Freddie Mac’s most recent economic outlook [2] also indicated painted a somewhat murkier picture for the economy, though the report also stated that the slow Q1 economic activity should not affect the housing market this year.

Now consumers are noticing the recent economic volatility. The Conference Board’s Consumer Confidence Index for April [3] dropped from 96.1 down to 94.2 in April (1985=100) following an increase in March that nearly erased a dismal February.
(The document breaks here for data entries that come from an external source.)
Calculated properties

O6 Pt1 Sr2 Ti1 in I4/m was studied in r²SCAN (remark: doubtful), where its electron effective mass m* equals 0.38 m_e.
CaF2-type FeSi2 (applied [110]–[001] shear of +1.5%) was studied in PET-OMat-S (machine-learned potential), where its strain-induced change in total energy equals 0.587 meV per atom and its shear stress equals 0.930 GPa.
Pt1 Se4 W1 in R-3m was studied in revTPSS, where its DOS near EF (about ±0.2 eV) equals 0.231 states/eV per atom.
Ba2 La1 O6 Ta1 in R-3 (biaxial ε∥ = -0.5%, (11-20) plane) was studied in HSE06, where its atomic volume equals 16.0 Å3/atom.
Fe1 La1 Si2 in Cmcm was studied in HLE17, where its computed energy band gap equals 0.00 eV.
S2 Se3 Sn3 Te1 in Cm was studied in rev-vdW-DF2, where its computed energy band gap equals 0.30 eV.
Within optB88-vdW, La2 Pd2 Tl1 in P4/mbm (remark: doubtful) is found to have a DOS near EF (about ±0.2 eV) of 0.568 states/eV per atom.
Within r²SCAN, TiNb2TaC4 in P2/m (+2.4% shear strain between [100] and [010]) is found to have a DOS near EF (about ±0.2 eV) of 0.325 states/eV per atom, a strain-induced change in total energy of 4.127 meV per atom and a shear stress of 5.135 GPa.
Within HSE06, Cs2 Pb1 Te2 in Ibam ((001) in-plane biaxial strain of +2.4%, no out-of-plane cell relaxation) is found to have a computed Eg (direct) of 2.095 eV, a strain-induced change in total energy of 5.702 meV per atom and an avg. in-plane stress (+ = tension) of 0.626 GPa.
Ca1 O6 Pb2 Ru1 in R-3 (+3% strain applied along the [1-100] axis) was studied in r²SCAN, where its atomic volume equals 13.9 Å3/atom.
Within r²SCAN, Te4 W3 in P6_3/m is found to have a formation energy from the elements of 0.27 eV/atom.
C5H5FBrN in P2_1/m was studied in PET-MAD-S 1.6+D3(BJ) (machine-learned potential), where its atomic volume equals 12.2 Å3/atom.
Measurements on Y2O3 (Ia-3) find a shear modulus of 65.9 GPa (ceramic, dynamic elastic sphere resonance). Measurements on Y2O3 (cubic, Ia-3) find a Young's modulus of 173 GPa. A-type Y2O3 in P-3m1 was studied in PET-OMat-S (machine-learned potential), where its Hill shear modulus equals 40.56 GPa, its VRH-averaged elastic modulus E equals 111.0 GPa, its elastic stiffness constant C11 equals 242.5 GPa, its elastic stiffness constant C12 equals 139.2 GPa, its elastic stiffness constant C13 equals 97.99 GPa and its elastic stiffness constant C33 equals 163.4 GPa.
Within PET-OMat-S (machine-learned potential), Ge1 La1 Pt1 Si1 in Cmcm is found to have a lowest q = 0 optical phonon frequency ν_opt (minus sign if imaginary) of 53.03 cm-1.
Within N12, C4H8N3O4As in P1 (P = 2 GPa) (remark: doubtful) is found to have an electron effective mass m* of 2.55 m_e.
Cd6 S1 Se1 Te4 in Cm was studied in LDA, where its atomic volume equals 31.1 Å3/atom.
Sc3Au2Zn4 in C2/m was studied in HSE06, where its atomic volume equals 17.9 Å3/atom.
Within r²SCAN, CdHgSe2 in P4/mmm is found to have a cell parameter a of 4.042 Å, a length of lattice vector c of 5.711 Å, a crystal density of 8.380 g/cm^3 and an average nearest-neighbor distance ⟨dNN⟩ of 2.855 Å.
HfZrMn4 in F-43m (spins parallel) was studied in r²SCAN (remark: doubtful), where its atomic volume equals 14.5 Å3/atom.
In the lab, unstrained Mn1 Na1 O2 (C2/m) shows an ordered moment of 2.92 μB (for Mn, neutron powder diffraction). Within GGA-PBEsol, Mn1 Na1 O2 in P2/c (+1.5% [001] uniaxial strain, lateral dimensions fixed) is found to have a highest spin moment of any atom of 3.442 Bohr magnetons, a strain-induced change in total energy of 0.796 meV per atom and a σ (uniaxial, tension positive) of 1.958 GPa.
C18H4F4N4S4 in P-1 (P = 3 GPa) was studied in LDA (remark: doubtful), where its electron effective mass m* equals 1.58 m_e.
S1 Sb2 Te2 in P2/m (-1% strain applied along the [010] axis) was studied in HLE17, where its optical transition energy (median) equals 2.065 eV.
Ge1 Ni1 Si1 Zr2 in C2/m (biaxial ε∥ = +2.4%, (001) plane) was studied in HISS, where its computed energy band gap equals 0.00 eV.
Within PET-OMat-S (machine-learned potential), Au2 Co1 In1 Pd1 in P3m1 is found to have a bulk modulus K of 106 GPa.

According to the Conference Board, the Present Situation Index increased from 114.9 to 116.4 from March to April and the Expectations Index dropped from 83.6 to 79.3 during the same period. And while consumers’ appraisals of current conditions improved slightly in April, consumers surveyed had a generally less optimistic short-term outlook and had less favorable attitudes toward the labor market—there was an increase in the number of consumers who said they anticipate fewer jobs, while there was a decrease in the number of consumers who said they anticipate more jobs.

“Consumer confidence continued on its sideways path, posting a slight decline in April, following a modest gain in March,” said Lynn Franco, Director of Economic Indicators at The Conference Board. “Consumers’ assessment of current conditions improved, suggesting no slowing in economic growth. However, their expectations regarding the short-term have moderated, suggesting they do not foresee any pickup in momentum.”

“The fourth consecutive increase in the labor force participation rate amid solid job growth has slowed the decline in the unemployment rate, and, combined with anemic productivity growth, may help explain the failure of wages to accelerate more rapidly.”

Doug Duncan, Fannie Mae Chief Economist

The pessimism toward the labor market came despite a healthy monthly average of job gains of more than 220,000 in the first quarter. Fannie Mae Chief Economist Doug Duncan predicted that economic activity will pick up for the remainder of the year even after the slow Q1.

“We expect a healthy labor market, the solid hiring trend seen during the last few months, and stronger household incomes to boost consumer spending over the rest of the year despite weak economic activity in the first quarter,” Duncan said. “The fourth consecutive increase in the labor force participation rate amid solid job growth has slowed the decline in the unemployment rate, and, combined with anemic productivity growth, may help explain the failure of wages to accelerate more rapidly.”

The decline in consumer confidence, particularly the drop in expectations for better business conditions and more jobs for the next six months seems to have had an adverse effect on near-term plans for homebuying. According to the Conference Board, the percentage of consumers surveyed  who said they plan to buy a home in the next six months dropped from 6.3 percent in March down to 5.4 percent in April.

The “advance” estimate for first quarter GDP will be released by the Bureau of Economic Analysis on Thursday, April 28. The April employment situation will be released by the Bureau of Labor Statistics on Friday, May 6.